Whoever writes and presents the first contract is the one who has the upper hand . . . at least in the beginning. A general contractor, for example, may have a subcontract drawn up that defines the scope of work in very broad terms to bind the subcontractor to the greatest scope possible. From a general contractor’s perspective, this is important if there is a dispute as to whether or not a particular item is base contract work or an extra or change order. On the other hand, this language does not benefit the subcontractor who will want to limit the scope to exactly what it includes, and doesn’t include.

Rule #3: Contracts can be modified.

Always carefully read and understand your contracts, including obtaining advice from your legal counsel. If terms are unreasonable, don’t hesitate to negotiate for contract changes that will protect your interests. You would not accept unreasonable dollar, scope, or time constraints in the contract, so don’t accept unreasonable payment terms, insurance requirements, indemnity obligations, and the like.

Pro tip: Even if the other party says they don’t make changes to their contract, don’t give up. Prepare an “addendum” that modifies the agreement by referring to the provisions you wish to change. Many folks that will not accept a physically marked-up contract will accept an addendum added as an exhibit to the contract.

Rule #4: To level the playing field, certain provisions can be included, excluded, or modified.

In my previous “Words to watch out for” post, I provided ways subcontractors could handle pay-when-paid, time is of the essence, and other contract provisions. Other areas to pay special attention to include (but are not limited to) project scope definition, timeline and liability connected to claims, delegation of safety obligation, and warranty requirements.

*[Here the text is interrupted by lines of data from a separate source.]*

Calculated properties

α-quartz SiO2 (space group P3221), C on Si's site, charge +1, spin 1/2, about C1 symmetry, nucleus: Si with 4 O at 1.61 to 1.62 Å, 3.49 Å from the atom with the most spin
functional: PBEsol on HSE06 geometries
remark: the isotropic part lacks core polarization
isotropic ²⁹Si hyperfine parameter A_iso: 2.94 MHz
²⁹Si anisotropic hyperfine parameter b (with A∥ = a + 2b): -0.59 MHz

diamond cubic Si (space group Fd-3m), Nb on Si's site, charge 0, spin 1/2, about D2d symmetry, nucleus: Si with 4 Si at 2.34 to 2.36 Å, 3.88 Å from the atom with the most spin, mean of 8 alike
functional: r2SCAN on HSE06 geometries
remark: the isotropic part lacks core polarization
isotropic ²⁹Si hyperfine parameter A_iso: -31.2 MHz
²⁹Si anisotropic hyperfine parameter b (with A∥ = a + 2b): -1.23 MHz

beta-silicon nitride (space group P6_3/m, No. 176), defect pair of a C-on-N substitution and a C-on-N substitution, charge -1, spin 1/2, on the N site with 3 Si at a mean 1.73 Å and the N site with 3 Si at a mean 1.73 Å, about C3h symmetry, nucleus: Si with 4 N at 1.73 to 1.74 Å, 4.35 Å from the atom with the most spin, mean of 6 alike
functional: HSE06 hybrid DFT
remark: this charge is never the stable one; the isotropic part lacks core polarization
isotropic ²⁹Si hyperfine parameter A_iso: -1.08 MHz
²⁹Si anisotropic hyperfine parameter b (with A∥ = a + 2b): -0.17 MHz

sinoite (disilicon dinitride oxide), Fe-on-Si substitution, charge -2, spin 2, about C1 symmetry, nucleus: Si with 1 O at 1.65 Å and 3 N at 1.65 to 1.75 Å, 3.06 Å from the atom with the most spin
functional: PBEsol on HSE06 geometries
remark: the isotropic part lacks core polarization
isotropic ²⁹Si hyperfine parameter A_iso: -3.29 MHz
²⁹Si anisotropic hyperfine parameter b (with A∥ = a + 2b): -0.52 MHz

Following these four rules as part of your good contract practices will not only help reduce legal liability, but will establish the foundation needed to reach anticipated budget, schedule, and quality goals on your projects.

 

This article is for informational purposes only and is not legal advice. Consult your lawyer as laws may have changed or be interpreted differently depending on your jurisdiction and the facts of your specific situation.